1.2. Distribution of SalePrice (target variable)¶
from scipy import stats
sns.distplot(housing.SalePrice, kde=False, bins=30)
plt.text(x=5e5, y=100,s='Skew = %.3f' %(housing.SalePrice.skew()),fontdict={'fontsize':14})
_=plt.xticks(rotation = 45)

Distribution has a postive skew. Let apply a log tranform.
housing['log1p(SalePrice)'] = np.log1p(housing['SalePrice'])
plt.figure(figsize=(15,5))
plt.subplot(1,2,1)
sns.distplot(housing.SalePrice, kde=False, bins=30)
plt.text(x=5e5, y=100,s='Skew = %.3f' %(housing.SalePrice.skew()),fontdict={'fontsize':14})
_=plt.xticks(rotation = 45)
plt.subplot(1,2,2)
sns.distplot(housing['log1p(SalePrice)'], kde=False, bins=30)
_=plt.text(x=12.5, y=150,s='Skew = %.3f' %(housing['log1p(SalePrice)'].skew()),fontdict={'fontsize':14})

Looks close to normal after tranforming.
1.3. Outlier Identification¶
1.3.1. Distribution of GrLivArea¶
sns.distplot(housing.GrLivArea, kde=False, bins=30)
plt.text(x=3000, y=150,s='Skew = %.3f' %(housing.GrLivArea.skew()),fontdict={'fontsize':14})
_=plt.xticks(rotation = 45)

Distribution has positve skew.
Lets also apply log tranform to GrLivArea.
# Initialize a transformer list object to keep track of all data preprocessing steps
transformers = []
def log1p(X,columns):
X_new = X.copy()
for col in columns:
X_new['log1p({})'.format(col)] = np.log1p(X_new[col])
#X_new.drop(col,axis=1,inplace=True)
return X_new
from sklearn.preprocessing import FunctionTransformer
log_trans = FunctionTransformer(log1p,validate=False,
kw_args=dict(columns=['GrLivArea']))
transformers.append(('log_trans',log_trans))
housing['log1p(GrLivArea)'] = np.log1p(housing.GrLivArea)
plt.figure(figsize=(15,5))
plt.subplot(1,2,1)
sns.distplot(housing['log1p(GrLivArea)'],kde=False,bins=int(np.sqrt(len(housing))))
plt.text(x=6, y=120,s='Skew = %.3f' %(housing['log1p(GrLivArea)'].skew()),fontdict={'fontsize':14})
plt.subplot(1,2,2)
plt.scatter(housing['log1p(GrLivArea)'], housing['log1p(SalePrice)'], c='blue',marker = 's',alpha=0.25)
plt.xlabel('log1p(GrLivArea)')
plt.ylabel('log1p(SalePrice)')
Text(0, 0.5, 'log1p(SalePrice)')

No apparent outliers in log of GrLivArea.
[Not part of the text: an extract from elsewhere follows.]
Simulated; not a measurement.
{"series": "Guests making the same hops into vacancies of amorphous Ti₃₅Al₁₅N₅₀, in which only the guest changes", "guest": "Ru", "host": "amorphous Ti₃₅Al₁₅N₅₀", "what": "One Ru atom on a site of Ti, hopping into a vacancy of that site's element beside it. A real glass needn't diffuse by vacancies, which can close up, above all when it's warm.", "method": "Plane-wave PAW DFT in our DFT code, in neutral cells at the host's own lattice, with a Gaussian smearing of 0.1 eV and no vibrational terms. r²SCAN relaxed the atoms to about 0.025 eV/Å, and ran climbing-image elastic bands to 0.06, at the one k-point (¼, ¼, ¼) and without the program's default test that a top has only one unstable direction. Its energies are single points with a search for lower electronic states, on a shifted 2×2×2 mesh, with a smooth cutoff centred on 510 eV, and are extrapolated to no smearing. PBEsol and RPBE have the same structures, scaled to the host's volume in that functional, with no relaxation or search of their own, so a very low barrier can come out negative. They start from r²SCAN's state, or for a foreign guest from V to Ni afresh, with a moment on it.", "search": "The learned potential PET-MAD-S 1.6 tried 24 random vacancies, each with up to three of its nearest like atoms. 23 stayed open at both ends of a hop with a barrier, and each took its easiest such hop. r²SCAN ran 12 of them for the host's own atom, and these are among those that it confirmed. So they aren't a fair sample of all its sites, and probably favour that atom over a guest. A guest starts from that atom's band. The potential also relaxed three bowed paths for it, and r²SCAN ran the lowest that went another way, if that was about as low. Other neighbours' hops, and the vacancy's way back round the guest, weren't tried.", "definitions": "The substitution energy is that of exchanging a host atom for the guest, with both elements as reservoirs. It and the binding count from any lower state to which the host relaxed once its atom was put back (host_settled_by_eV). A vacancy's formation energy is against its own element too. The binding is positive where the guest makes the vacancy cheaper to form. The barrier is the path's top over its start. The activation over the host's own atom is the guest's barrier, less that atom's on the same hop and less the binding. An element's reference is its crystal, relaxed in each functional: hexagonal close-packed Ru; hexagonal close-packed Ti. A rate is (kT/h) exp(−barrier/kT), with that prefactor assumed, for a guest that is already at the start. It ignores the hop back, and so is no rate of diffusion. Neighbours lie within 0.45 Å of the sum of the two covalent radii. Charges and volumes are Bader's, and are null where the program warned of unstable basins at or beside the guest, and for Be, whose charges proved erratic. Moments are Hirshfeld's, and in a host that is otherwise no magnet a small one on the cell alone may be an artefact. atoms_near lists those within 3.6 Å of the guest, by their x, y and z from it in Å. band is at the one k-point, and gives each image's distance of the guest from its start in Å, and its energy in eV. Of the other bands, an unfinished one was usually stopped as too high, so its top is no saddle, and one to no well ends under 0.05 eV below its top. band's_warnings are the program's own codes. estimated_change_at_a_relaxed_volume_eV comes from the pressures and the bulk modulus, and isn't included in any value.", "lab_check": "This sort of host hasn't been checked. In metallic glasses, changes between guests in the main method's mean activation over the host's own atom missed those in measured activation energies of diffusion by 105% of their size.", "known_errors": "Sites differ, and one guest's barriers in one host scatter by a median 60% of their mean. A missed path leaves a barrier too high. Twice as many bowed paths from another seed moved 48 barriers by a mean of 0.000 eV (0.0% of their mean size). Going from the one k-point to the mesh moved 1309 barriers of voids and vacancies by a mean of 0.05 eV (5% of their mean size), and a 3×3×3 mesh then moved 16 voids' barriers by a mean of 0.02 eV (1% of their mean size). VASP's r²SCAN, on the same structures, differed from 23 barriers by a mean of 0.005 eV (0.5% of their mean size). The test of a top's order left 13 voids' barriers unchanged, 12 of them in metallic glasses. Three more, in trial cells of nitrides, gave no comparison, as the repeat found a lower start. No larger cell was tried.", "the_host": {"cells": "3 periodic cells with no surface, chosen from four or five for a low energy and no strong Bragg peak, though so small a cell can be partly ordered or demixed. Learned potentials quenched them from the melt (NEP89, under 1 GPa, at about 400 K/ps; PET-MAD-S 1.6 at about 200 K/ps), with springs to keep hot anions from pairing. The learned PET-MAD-S 1.6 annealed each briefly and kept whichever of 430 or more local disturbances, swaps of unlike atoms among them, lowered it, and r²SCAN relaxed it to about zero stress. Such a glass can still settle further, and a deposited film can be more porous, less pure or crystalline.", "atoms_in_a_cell": {"Al": 18, "N": 60, "Ti": 42}, "in_r²SCAN_without_spin": {"density_g_cm3": 4.16, "one_cell's_rough_bulk_modulus_GPa": 170, "states_at_the_Fermi_level_per_eV_and_atom": 0.29, "mean_Bader_charges_e": {"Al": 2.34, "N": -1.94, "Ti": 1.77}}}, "over_the_hops": {"on_Ti_sites": {"substitution_energy_eV": {"count": 4, "mean": {"r²SCAN": 3.23, "PBEsol": 3.2, "RPBE": 3.05}, "r²SCAN's_range": [2.66, 3.78], "r²SCAN's_standard_error": 0.3, "methods'_agreement_beyond_0.05_eV": {"on_each_member's_sign": {"agree": 4, "disagree": 0}, "on_each_pair's_order": {"agree": 4, "disagree": 1, "too_close_to_tell": 1}}}, "binding_to_the_vacancy_eV": {"count": 2, "mean": {"r²SCAN": -0.01, "PBEsol": -0.16, "RPBE": -0.01}, "r²SCAN's_range": [-0.41, 0.38], "r²SCAN's_standard_error": 0.4, "methods'_agreement_beyond_0.05_eV": {"on_each_member's_sign": {"agree": 2, "disagree": 0}, "on_each_pair's_order": {"agree": 1, "disagree": 0}}}, "barrier_eV": {"count": 3, "mean": {"r²SCAN": 0.55, "PBEsol": 0.58, "RPBE": 0.53}, "r²SCAN's_range": [0.36, 0.7], "r²SCAN's_standard_error": 0.1, "methods'_agreement_beyond_0.05_eV": {"on_each_member's_sign": {"agree": 3, "disagree": 0}, "on_each_pair's_order": {"agree": 3, "disagree": 0}}}, "activation_over_the_host's_own_atom_eV": {"count": 2, "mean": {"r²SCAN": 0.19, "PBEsol": 0.41, "RPBE": 0.2}, "r²SCAN's_range": [-0.4, 0.79], "r²SCAN's_standard_error": 0.6, "methods'_agreement_beyond_0.05_eV": {"on_each_member's_sign": {"agree": 2, "disagree": 0}, "on_each_pair's_order": {"agree": 1, "disagree": 0}}}}}, "hops": [{"hop": 1, "cell": 1, "between_sites_of": "Ti", "barrier_eV": {"r²SCAN": 0.7, "PBEsol": 0.89, "RPBE": 0.76}, "end_over_start_eV": {"r²SCAN": 0.02, "PBEsol": 0.04, "RPBE": -0.13}, "substitution_energy_eV": {"r²SCAN": 2.66, "PBEsol": 2.74, "RPBE": 2.49}, "binding_to_the_vacancy_eV": {"r²SCAN": -0.41, "PBEsol": -0.57, "RPBE": -0.43}, "activation_over_the_host's_own_atom_eV": {"r²SCAN": 0.79, "PBEsol": 1.06, "RPBE": 0.82}, "barrier_of_the_host's_own_atom_eV": {"r²SCAN": 0.31, "PBEsol": 0.4, "RPBE": 0.37}, "vacancy's_formation_energy_with_no_guest_eV": {"r²SCAN": 3.22, "PBEsol": 3.35, "RPBE": 2.9}, "log10_of_the_hop's_rate_per_s": {"100 °C": {"r²SCAN": 3.5, "PBEsol": 0.8, "RPBE": 2.7, "spread": 2.7}, "400 °C": {"r²SCAN": 7.9, "PBEsol": 6.5, "RPBE": 7.5, "spread": 1.4}}, "in_r²SCAN": {"with_no_vacancy": {"distance_from_the_site_Å": 0.2, "neighbours": {"N": {"count": 4, "shortest_Å": 2.05, "mean_Å": 2.16}, "Ti": {"count": 7, "shortest_Å": 2.68, "mean_Å": 2.89}}, "charge_e": 0.09, "volume_Å³": 20.1, "moment_μB": 0.0, "cell's_moment_μB": 0.4}, "at_the_start": {"neighbours": {"N": {"count": 4, "shortest_Å": 1.99, "mean_Å": 2.16}, "Ti": {"count": 6, "shortest_Å": 2.68, "mean_Å": 2.92}}, "charge_e": 0.41, "volume_Å³": 19.2, "moment_μB": 0.0, "atoms_near": "N -0.11 1.70 1.03; N 2.03 -0.31 0.42; N -0.89 -1.55 -1.34; N -0.72 -1.22 1.82; Ti 1.25 -1.37 1.93; Ti 1.78 1.53 1.33; Ti -0.60 0.55 2.65; Ti -1.33 -2.42 0.39; Ti 2.93 0.88 -0.93; Al -0.42 -0.88 -3.07; N 1.45 0.40 2.95; Ti 0.54 2.38 -2.38; N -3.27 0.74 -0.78; N 0.62 0.61 -3.37; Ti 3.00 -1.96 -0.14"}, "at_the_top": {"neighbours": {"N": {"count": 4, "shortest_Å": 2.04, "mean_Å": 2.18}, "Ti": {"count": 5, "shortest_Å": 2.53, "mean_Å": 3.02}}, "charge_e": 0.64, "volume_Å³": 18.7, "moment_μB": 0.8, "cell's_moment_μB": 1.5, "moment's_size_in_each_method_μB": {"r²SCAN": 0.8, "PBEsol": 0.0, "RPBE": 0.5}, "atoms_near": "N 0.64 1.63 1.04; N -0.13 -1.62 -1.39; N 0.20 -1.17 1.80; N -2.10 0.74 -0.81; Ti -0.49 -2.45 0.42; Ti 0.28 0.55 2.75; N 3.09 -0.29 0.52; Ti 2.54 1.47 1.27; Ti 2.16 -1.35 1.94; Al 0.49 -0.89 -3.07; Ti -3.30 -0.57 -0.01; Al -1.82 -1.70 -2.28; Al -1.62 1.26 -2.71; N -2.42 -2.38 0.32; Ti -0.38 3.09 1.80"}, "moving_most_across_the_top": "the guest", "at_the_end": {"neighbours": {"Al": {"count": 1, "shortest_Å": 3.01, "mean_Å": 3.01}, "N": {"count": 4, "shortest_Å": 1.92, "mean_Å": 1.99}, "Ti": {"count": 4, "shortest_Å": 2.54, "mean_Å": 2.9}}, "charge_e": 0.86, "volume_Å³": 16.9, "moment_μB": 0.0, "cell's_moment_μB": 0.8}, "jump_Å": 2.61, "neighbours_left_behind": 7, "other_atoms_that_moved_over_1_Å": ["N 1.1"], "band": [[0.0, 0.0], [0.2, 0.25], [0.9, 0.85], [1.4, 0.49], [1.5, 0.46], [1.5, 0.36], [1.5, 0.4], [1.4, 0.53], [1.9, 0.64], [2.2, 0.07], [2.6, 0.14]], "band's_warnings": ["neb_end_point"], "moved_with_spin": false, "rise_in_the_cell's_pressure_from_start_to_top_GPa": 0.32, "estimated_change_at_a_relaxed_volume_eV": {"barrier": 0.02}}}, {"hop": 2, "cell": 1, "between_sites_of": "Ti", "no_barrier": "The guest hardly rests at its start, as its path rises by under 0.05 eV, on the band or in the single points.", "no_binding": "The pair falls from its start with hardly any barrier, so that is no resting place.", "substitution_energy_eV": {"r²SCAN": 2.75, "PBEsol": 2.6, "RPBE": 2.55}, "barrier_of_the_host's_own_atom_eV": {"r²SCAN": 0.92, "PBEsol": 0.98, "RPBE": 0.81}, "vacancy's_formation_energy_with_no_guest_eV": {"r²SCAN": 3.35, "PBEsol": 3.66, "RPBE": 3.0}, "in_r²SCAN": {"with_no_vacancy": {"distance_from_the_site_Å": 0.2, "neighbours": {"Al": {"count": 2, "shortest_Å": 2.47, "mean_Å": 2.62}, "N": {"count": 4, "shortest_Å": 2.03, "mean_Å": 2.15}, "Ti": {"count": 5, "shortest_Å": 2.74, "mean_Å": 2.95}}, "charge_e": null, "moment_μB": 0.0, "cell's_moment_μB": 1.1}, "at_the_start": {"neighbours": {"Al": {"count": 2, "shortest_Å": 2.4, "mean_Å": 2.58}, "N": {"count": 4, "shortest_Å": 2.06, "mean_Å": 2.17}, "Ti": {"count": 4, "shortest_Å": 2.83, "mean_Å": 2.93}}, "charge_e": -0.06, "volume_Å³": 20.0, "moment_μB": 0.0, "atoms_near": "N -0.38 0.92 -1.80; N 1.61 -1.33 -0.21; N 0.93 0.32 1.90; N -1.47 1.67 0.90; Al -1.65 -1.74 0.09; Al 2.52 -0.39 1.04; Ti -0.93 0.74 2.57; Ti -0.82 2.65 -0.78; Ti 0.80 -2.55 -1.29; Ti -0.78 -0.62 -2.89; Al 2.62 2.40 -0.17; N 1.04 -1.51 -3.08"}}}, {"hop": 3, "cell": 2, "between_sites_of": "Ti", "doubts": ["Some of these results are doubtful; see the notes after them."], "barrier_eV": {"r²SCAN": 0.6, "PBEsol": 0.73, "RPBE": 0.51}, "end_over_start_eV": {"r²SCAN": -0.45, "PBEsol": -0.41, "RPBE": -0.41}, "substitution_energy_eV": {"r²SCAN": 3.78, "PBEsol": 3.77, "RPBE": 3.6}, "binding_to_the_vacancy_eV": {"r²SCAN": 0.38, "PBEsol": 0.25, "RPBE": 0.4}, "activation_over_the_host's_own_atom_eV": {"r²SCAN": -0.4, "PBEsol": -0.25, "RPBE": -0.41}, "barrier_of_the_host's_own_atom_eV": {"r²SCAN": 0.62, "PBEsol": 0.72, "RPBE": 0.52}, "vacancy's_formation_energy_with_no_guest_eV": {"r²SCAN": 2.84, "PBEsol": 3.07, "RPBE": 2.36}, "log10_of_the_hop's_rate_per_s": {"100 °C": {"r²SCAN": 4.8, "PBEsol": 3.1, "RPBE": 6.0, "spread": 2.9}, "400 °C": {"r²SCAN": 8.7, "PBEsol": 7.7, "RPBE": 9.3, "spread": 1.6}}, "in_r²SCAN": {"with_no_vacancy": {"distance_from_the_site_Å": 0.1, "neighbours": {"N": {"count": 6, "shortest_Å": 1.99, "mean_Å": 2.16}, "Ti": {"count": 7, "shortest_Å": 2.45, "mean_Å": 2.82}}, "charge_e": 0.95, "volume_Å³": 12.6, "moment_μB": 0.0, "cell's_moment_μB": 0.5}, "at_the_start": {"neighbours": {"Al": {"count": 1, "shortest_Å": 2.84, "mean_Å": 2.84}, "N": {"count": 5, "shortest_Å": 2.07, "mean_Å": 2.13}, "Ti": {"count": 6, "shortest_Å": 2.49, "mean_Å": 2.74}}, "charge_e": 0.54, "volume_Å³": 14.9, "moment_μB": 0.0, "cell's_moment_μB": 0.5, "atoms_near": "N -1.61 -0.66 -1.12; N 0.85 1.50 -1.19; N -1.38 1.46 0.61; N 0.40 -2.08 -0.19; N 1.02 0.99 1.80; Ti -0.86 0.22 2.32; Ti -0.59 0.81 -2.37; Ti 0.24 2.59 0.36; Ti -1.61 -2.03 0.47; Al 2.65 0.58 0.85; Ti -0.27 -2.06 -1.97; N -2.31 -0.78 1.70; Ti -3.20 0.43 0.35; N 0.29 -0.71 -3.35; N -0.01 -1.62 3.04"}, "at_the_top": {"neighbours": {"Al": {"count": 1, "shortest_Å": 2.98, "mean_Å": 2.98}, "N": {"count": 3, "shortest_Å": 1.99, "mean_Å": 2.05}, "Ti": {"count": 5, "shortest_Å": 2.5, "mean_Å": 2.71}}, "charge_e": 0.47, "volume_Å³": 16.5, "moment_μB": 0.0, "cell's_moment_μB": 0.7, "atoms_near": "N -0.12 -1.97 0.24; N 0.33 1.83 -0.74; N -2.05 -0.29 -0.65; Ti -1.08 1.12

Distrubution also looks normal.
1.3.2. Distribution of GarageArea¶
sns.distplot(housing.GarageArea, kde=False, bins=30)
plt.text(x=1000, y=150,s='Skew = %.3f' %(housing.GarageArea.skew()),fontdict={'fontsize':14})
_=plt.xticks(rotation = 45)

Distibution looks reasonably normal.
plt.scatter(housing.GarageArea,
housing.SalePrice, c='blue',marker = 's',alpha=0.25)
plt.xlabel('GarageArea')
plt.ylabel('SalePrice')
Text(0, 0.5, 'SalePrice')

No apparent outliers in the scatter plot
1.3.3. Distribution LotArea¶
sns.distplot(housing.LotArea, kde=False, bins=50)
plt.text(x=50000, y=150,s='Skew = %.3f' %(housing.LotArea.skew()),fontdict={'fontsize':14})
_=plt.xticks(rotation = 45)

Distribution is highly skewed due to outliers.
plt.scatter(housing.LotArea,
housing['log1p(SalePrice)'], c='blue',marker = 's',alpha=0.25)
plt.axvline(x=60000,color='red',linestyle='--')
plt.xlabel('LotArea')
plt.ylabel('log1p(SalePrice)')
Text(0, 0.5, 'log1p(SalePrice)')

LotArea > 60000 seem like outliers. Lets remove them.
plt.figure(figsize=(15,5))
plt.subplot(1,2,1)
plt.scatter(housing.LotArea,
housing['log1p(SalePrice)'],
c='blue',marker = 's',alpha=0.25)
plt.axvline(x=60000,color='red',linestyle='--')
plt.xlabel('LotArea')
plt.ylabel('log1p(SalePrice)')
outlier = pd.DataFrame()
outlier['LotArea'] = housing.LotArea > 60000
plt.subplot(1,2,2)
plt.scatter(housing[~outlier.any(axis=1)].LotArea, housing[~outlier.any(axis=1)]['log1p(SalePrice)'], c='blue',marker = 's',alpha=0.25)
plt.xlabel('LotArea')
plt.ylabel('')
plt.title('After removing Lot Area > %.0f sq.ft.' %(60000))
Text(0.5, 1.0, 'After removing Lot Area > 60000 sq.ft.')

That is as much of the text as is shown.